I believe that bloggers and reviewers shouldn’t give away the plots of other writers’ novels. It’s perhaps not so crucial in traditional romances, when it’s guaranteed that the hero and heroine will have their happily ever after. Although I do recall reading about someone who objected when a review of a television adaptation revealed that Elizabeth Bennet marries Mr Darcy.

In novels where the detection of crime is a major theme, however, the reader’s experience can be completely spoiled if he or she knows the ending in advance. I remember the furore when a national newspaper obituary of Agatha Christie gave away the solution to one of her mysteries. As I recall, the obituarist was unrepentant; he said it was the best way to illustrate Dame Agatha’s particular genius.

However, I don’t think it’s possible to make the point I want to make in this post effectively without revealing plot details. So I’ll say in advance that I’m going to be talking about Phil Rickman's The Lamp of the Wicked and Christopher Fowler's  Bryant and May: Off the Rails. Anyone who really doesn’t want to know about those books shouldn’t read beyond the end of this paragraph. I have read and enjoyed other books by these authors; the fact that I have reservations about these two titles doesn’t mean I dislike their work overall.

So, on to the point of this post. When, if ever, is it appropriate to use real life crime for fictional purposes? The Whitechapel murders have been providing material for novels and film and television drama for years. Kate Summerscale’s The Suspicions of Mr Whicher is the most recent fictional interpretation of a crime that took place at Road Hill House in Wiltshire in 1860. All the people directly connected to these crimes is long dead and can‘t be affected by anything written about them. (Although, remarkably, one person involved in the events at Road Hill House lived until 1944 and is probably remembered by people still alive today.)

What about more recent crimes? In The Lamp of the Wicked, Phil Rickman uses real life events in Gloucester in the 1990s as part of the background to the story. Real people do not appear in the book, but one of the characters is said to have known and been influenced by the perpetrator of these real life crimes. There was no advance warning that fact and fiction would be mingled in this way; if there had been, I would probably have chosen not to read the book.

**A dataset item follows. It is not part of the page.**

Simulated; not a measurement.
{"formula": "Na2Ga2GeO6", "space_group": "C2/m", "property": "point defect", "of": {"defect": "Na on Ga's site"}, "method": {"name": "HSE06 supercell at one k-point, with the atoms held where r²SCAN left them after a search in PBEsol, and corrected for its size", "program": "VASP 6.6.1, with our DFT code for the band gap and the permittivities, and pydefect 0.10.1 for the correction", "known_error": "This sort of defect wasn't checked systematically, but donors' levels deeper than 0.1 eV were 0.3 eV from measured ones on average, and anion vacancies' 0.5 eV; it binds localised holes less deeply than our study in r²SCAN, by up to 2 eV in the widest gaps."}, "notes": ["Charges from 0 to −2 were calculated, in a supercell of 88 atoms whose images lie 10.1 Å apart. There, at one mean-value k-point, away from Γ, VASP relaxed eleven defect structures with PBEsol, and then, with r²SCAN, the best at each charge that the defect held. A relaxation stops, often at its first step in the second functional, once it is predicted to gain under 4 meV more in the first or 8 meV in the second, and that gain is counted. One that runs out of steps may have up to 50 meV left. The size correction (after Kumagai and Oba) uses a static permittivity of 5.2 to 11.1 by axis.", "Only the nearest neighbours are listed, so longer bonds may be left out.", "The remaining notes are on the crystal's structure and ground state.", "The gap in r²SCAN is typically 20 to 30% too narrow, by our tests."], "caution": "Some of these results are doubtful; see the notes after them.", "values": {"host_band_gap_eV": 5.15, "stable_charges": [0, -1, -2], "further_charges_may_be_stable": true, "transition_levels": [{"charges": "0/-1", "above_valence_band_eV": null, "below_conduction_band_eV": null}, {"charges": "-1/-2", "above_valence_band_eV": 1.62, "below_conduction_band_eV": 3.53}]}, "structure": {"cell": {"a": 5.074, "b": 8.725, "c": 5.719, "beta": 107.57}, "sites": [["Na", "4g", 0, 0.1696, 0], ["Ga", "4h", 0, 0.3344, 0.5], ["Ge", "2c", 0, 0, 0.5], ["O", "4i", 0.254, 0, 0.3145], ["O", "8j", 0.222, 0.1626, 0.6887]], "relaxed_in": "r²SCAN", "starting_structure": "a calculated one from the Alexandria database"}, "ground_state": {"method": "r²SCAN", "program": "our DFT code", "energy_above_hull_meV_per_atom": 12, "magnetic_order": "none"}, "notes_on_the_results": {"notes": ["VASP then ran HSE06 on two of the defect's structures and on the perfect cell, with the atoms held. Those are the states that were stable in r²SCAN or might become so, and the hybrid hasn't tested any other charge. The valence-band top is the perfect cell's highest level, moved by r²SCAN's step from its k-point to the true top, and the gap of 5.2 eV is HSE06's by our DFT code.", "As the Fermi level rises through the gap, the defect's charge goes from 0 to −1, then −2. (0/−1) isn't settled: at a charge of 0, a further hole may well be held like the one before it, but this method can't show by how much. (−1/−2) lies 1.62 eV above the valence-band top and 3.53 eV below the conduction-band bottom. It isn't known whether the defect can turn positive.", "Counting from the valence-band top, the study from r²SCAN's energies, in the same gap, has (0/−1) not settled; (−1/−2) at 2.39 eV. That study's energy at a charge of −1 isn't plain r²SCAN's, whose self-interaction tends to spread a carrier. The trapped hole's energy is taken from its orbital, as calculated in the same structure without that carrier.", "At a charge of −2, it has 6 O at 2.18 to 2.21 Å, where Ga had 6 O at 1.99 to 2.02 Å. At a charge of −1, with one unpaired electron and 75% of the atoms' spin on one O, it has 6 O at 2.15 to 2.22 Å, where Ga had 6 O at 1.99 to 2.02 Å.", "With self-interaction taken out, the study in r²SCAN traps a hole 2.39 eV from the valence-band top, at a charge of −1. Methods can differ by half an eV or more on such a carrier, even on one structure.", "HSE06 often makes so wide a gap too narrow, by a few tenths of an eV or, in the widest, by over 2 eV, so levels may lie further from one edge or both than is given, and one just inside the true gap may be missed."]}, "run_times": {"this_property": ["Our DFT code, r²SCAN single point (11 atoms, 84 k-points): 10 s on 4 vCPUs (Intel Xeon).", "Our DFT code, HSE06 single point with band energies (11 atoms, 45 k-points, bands at 3 k-points): 18 s on 16 vCPUs (AMD EPYC).", "Our DFT code, r²SCAN single point with band energies (11 atoms, 180 k-points, bands at 4 k-points): 20 s on 4 vCPUs (Intel Xeon).", "Our DFT code, r²SCAN DFPT Γ-point phonons, permittivity and Born charges with their ground state (11 atoms, 84 k-points, further k-points of its own for the field's response): 32 s on 16 vCPUs (Intel Xeon).", "pydefect, finite-size charge corrections, 18 runs: 2 to 6 s each on 4 vCPUs, summing to 56 s.", "Its runs, timed or not, include those on the perfect crystal, and the semilocal search for the defect's structures."]}}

In Bryant and May: Off the Rails, Christopher Fowler concludes what, up to that point, had been an entertaining novel set against the fascinating background of the abandoned and unknown parts of the London Underground by revealing that the murderer the detectives had pursued through two books started the King's Cross Fire in 1987. There is in fact no evidence that the fire was started deliberately or criminally; that is pure invention on the author’s part. Again, there is no warning that real life events are going to intrude so starkly into the fiction.

So where does an author draw the line? Is it ever appropriate to use real tragic events as a background to fiction? Would it be more acceptable to use an event such as the King’s Cross Fire to explore the impact of a disaster on the lives of survivors, rather than to drive the plot of a mystery novel? Or should contemporary novelists always stick to fiction and leave real life events to journalists?